Summary: Boston Law firm Bingham McCutchen, once on top, now is struggling to survive.
Boston-based Law firm Bingham McCutchen LLP has made an impressive run of it, since their inception back in 1891. They’ve grown consistently and considerably, and banked in on the 2008 recession rather than starve through it. Now, however, the firm is coming to a crisis: morale is low, debts are due, 225 lawyers have been cut since 2012, and 50 partners have left this last year. They are at the tipping point. Managing partner Steven Browne will have to either regain morale to keep his team of lawyers together, or he must consider more drastic options.
One of the attractive drastic options is to merge with Morgan Lewis, the nation’s 12th largest firm. This would amount to more of an acquisition on Morgan’s part. It would, nevertheless, give the scaffolding necessary for Bingham’s team to reach a state of homeostasis.
Browne began his leadership last year, and has worked to face the burgeoning problems of a 12.6 percent revenue decline in 2013. With only 750 lawyers remaining, they’ve lost 18 percent of their work team.
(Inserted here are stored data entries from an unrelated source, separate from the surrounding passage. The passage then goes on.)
Computed values

With r2SCAN meta-GGA, we obtain for the Au-Cu compound Au$_{2}$Cu in No. 63 (+2% (001) biaxial strain) (remark: doubtful: two programs disagree under PBEsol) a b-axis lattice constant of 12.61 Å, a cell length c of 4.056 Å and a largest Au–ligand distance in the first coordination shell of 3.004 Å.
Calculations on InGa2 in I4/mmm with DFT-LDA yield a ΔE$_{f}$ of 0.07 eV atom⁻¹.
Calculations on Ag$_{4}$InSn$_{2}$Sb (silver indium tin antimonide) in No. 139 with DFT (PBEsol) yield a DOS near E$_{F}$ (about ±0.2 eV) of 0.460 states/eV per atom.
With rev-vdW-DF2, we obtain for ordered LiAlSe1.5Te0.5 in Pm a mean bond length between the Li site and its 4 nearest neighbours of 2.707 Å.
Calculations on Zr$_{3}$Te$_{2}$ (zirconium telluride) in No. 139 with rev-vdW-DF2 (remark: without LO-TO splitting) yield a top zone-centre optical mode of 213 cm⁻¹.
With rev-vdW-DF2, we obtain for LiH$_{2}$I in No. 11 a ΔE$_{f}$ of -0.72 eV atom⁻¹.
Calculations on gamma-trigermanium tetranitride in No. 227 (-2.4% (110) biaxial strain) with DFT (PBEsol) yield an electron effective mass of 0.35 m_0.
Calculations on Ti$_{6}$Y$_{2}$N (titanium yttrium nitride) in No. 164 with r2SCAN+SOC yield a DOS near E$_{F}$ (about ±0.2 eV) of 1.020 states/eV per atom.
Calculations on the Mg-Fe-Sn compound MgFeSn in No. 129 (moments aligned in the same direction) with WC yield a total magnetic moment per atom of 0.75 μB/atom.
Calculations on ordered CsPbI$_{0.75}$Cl$_{2.25}$ in No. 6 (+2% (100) biaxial strain) with r2SCAN meta-GGA yield an a of 9.364 Å, a b-axis lattice constant of 4.640 Å, a cell length c of 17.54 Å, a crystallographic density D$_{x}$ of 4.491 g/cc, a ⟨d$_{NN}$⟩ of 3.034 Å and a distance from lead to the closest atom in its first coordination shell of 2.718 Å.
With SCAN+rVV10, we obtain for hcp Rh in P63/mmc a cell volume per atom of 13.5 Å^3/atom. In the lab, Rh (Fm-3m) shows a volume of 13.75 Å³/atom (diffraction).
With SCAN+rVV10, we obtain for V$_{2}$MoO$_{8}$ (vanadium molybdenum oxide) in No. 12 (remark: doubtful: the gap is so narrow that the bands may be crossed or inverted) a calculated energy band gap of 0.07 eV.
With r2SCAN meta-GGA, we obtain for Ta$_{2}$Nb$_{2}$VC$_{5}$ (tantalum niobium vanadium carbide) in No. 160 (+1.5% (0001) biaxial strain) a DOS near E$_{F}$ (about ±0.2 eV) of 0.366 states/eV per atom and a mean biaxial stress (tension positive) of 8.500 GPa.
Calculations on BaS (barium monosulfide) in No. 194 (sheared by +6.75% between the [0001] and [11$\bar{2}$0] axes) with SCAN0 yield a calculated energy band gap of 3.72 eV. Experiment gives unstrained BaS (NaCl structure, Fm-3m) a band gap of 3.81 eV (2 K, indirect, X-Gamma).
With DFT-LDA, we obtain for ZnBiNO in P4/nmm (at 12 GPa) a cell volume per atom of 12.3 Å^3/atom.
With HSE06+SOC, we obtain for CaYPTe in No. 160 (in the CaLaPTe lattice) a calculated direct band gap of 2.329 eV.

What went wrong? Some think Bingham grew too fast. With 10 mergers in 15 years, former chairman Jay Zimmerman bolstered their 200 lawyer team to over 1,000. However, such growth must balance against finding an established and consistent role in the market, which itself is unpredictable, and as of late shaky.
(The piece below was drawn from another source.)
revPBE0 gives Ag1 La1 Pb1 S2 Se1 [Cmcm, #63] a calculated E_gap of 2.95 eV. HSE06 gives Cd3 Se2 Sn1 Te2 [P4mm, #99] a calculated E_gap of 0.00 eV. LDA predicts that Sc3InGaN5 [Imm2] (-4.5% biaxial strain in the (001) plane, other dimensions held) has a calculated E_gap of 0.57 eV. HSEsol predicts that Ag1 Ni1 Ti4 [P4/mmm, #123] (+2% biaxial strain in (110), no Poisson relaxation) has a calculated E_gap of 0.00 eV. r2SCAN+SOC predicts that Ag8 Bi1 In3 [R3m, #160] has a calculated E_gap of 0.00 eV. r2SCAN+rVV10 gives In4 Ni1 Pd5 [C2/m, #12] a calculated E_gap of 0.00 eV. WC predicts that MnGa2Al6 [P-62m] has a calculated E_gap of 0.00 eV. r2SCAN+D3(BJ) predicts that C16H11BrO [P1, #1] has a calculated E_gap of 2.37 eV. HSE06 gives CsMgF3 [Pm-3m] (started as I4/mcm) a calculated E_gap of 9.01 eV. vdW-DF2 predicts that Rh1 Te1 Zn1 [F-43m, #216] (under biaxial strain of -1.2% in the (110) plane) has a calculated E_gap of 0.00 eV. HSE06+D3(BJ) predicts that C6H2F4 [P21/c] has a calculated E_gap of 5.03 eV. HSE06 gives Au1 K3 O2 Rb2 Te1 [P-4m2, #115] a calculated E_gap of 2.41 eV. ωB97X gives Al1 In1 Te3 [R3m, #160] a calculated E_gap of 5.37 eV. HSE06 predicts that cupric oxide [Cmce, #64] has a calculated E_gap of 0.00 eV. GW (G0W0 from r2SCAN) predicts that O6 Pb1 Sn2 Zr1 [P4mm, #99] has a calculated E_gap of 2.72 eV. HSE06 predicts that Bi1 In1 Sb2 Te6 [C2, #5] (C2-type order, 54% pairs of dissimilar atoms) has a calculated E_gap of 0.00 eV. DD-PBE0 predicts that CdBH5 [C2/c] (-1.5% biaxial strain in the (001) plane, other dimensions held) has a calculated E_gap of 4.25 eV. LDA gives Ga2 Ru1 [P4/mmm, #123] a calculated E_gap of 0.00 eV. In experiments on Ga2 Ru1 (Fddd), the optical gap is 0.85 eV (300 K, direct). HSE06 predicts that Cd2 O8 S1 Te1 [P-4m2, #115] (using the Mg2TeSO8 cell parameters) has a calculated E_gap of 5.14 eV. HSEsol gives pyrite-type platinum diarsenide a calculated E_gap of 0.58 eV. When it is measured, the band gap is 0.8 eV (polycrystal, thermal gap, approximate, sintered sample, from 700-1000 K data, resistivity vs temperature). HSE06 predicts that As3 Ge2 P1 Zn2 [Fmm2, #42] has a calculated E_gap of 0.28 eV. HSE06 gives Fe2 Ta3 Zr2 [C2/m, #12] (under biaxial strain of +2.4% in the (001) plane) a calculated E_gap of 0.00 eV. HSE06 predicts that In1 Se2 [P-3m1, #164] has a calculated E_gap of 0.00 eV. r2SCAN0 gives Bi5 S4 Sb1 Te5 [P3m1, #156] (remark: doubtful: the k-points may have missed a band edge, or a crossing of bands) a calculated E_gap of 1.37 eV.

Their strategy of offering flashy contracts to “rainmakers,” or partners who net high-profile clients, has left other clients alienated. Bingham offered such perks as expensive apartments for their best partners in attempts at securing the best talent. Such preferences can alienate “lesser” partners, who, lacking any contract assuring similar job security, tend to listen when recruiter call.
This culture of paranoia seems a justified response, considering Browne’s words that “we are talking to a number of people about fit.” Leadership is scrutinizing performance in hopes of maximizing the efficacy of their team. Though this makes for a leaner work force and greater efficiency, those partners under the interrogating eyes will no longer feel the firm is their “home,” and will hope for a place their talent is appreciated.
Many of the expensive contracts and apartment perks have expired, and Bingham isn’t renewing them, freeing up revenue and diminishing partner disparity. Though Bingham has finished up some of its high-profile cases, such as the 2010 Deepwater Horizon oil spill case representing Anadarko Petroleum Corp., it still represents Oculus VR, a virtual reality firm that has recently sold itself for $2 billion to Facebook.
A merger with Morgan would stabilize things, and partners are going to vote on the prospect over the next few weeks. Browne has admitted that bankruptcy isn’t totally off the table. “Financially we would have no reason to even think about it,” but he adds, “I am not going to leave any potential outcome off the table, no matter how remote.”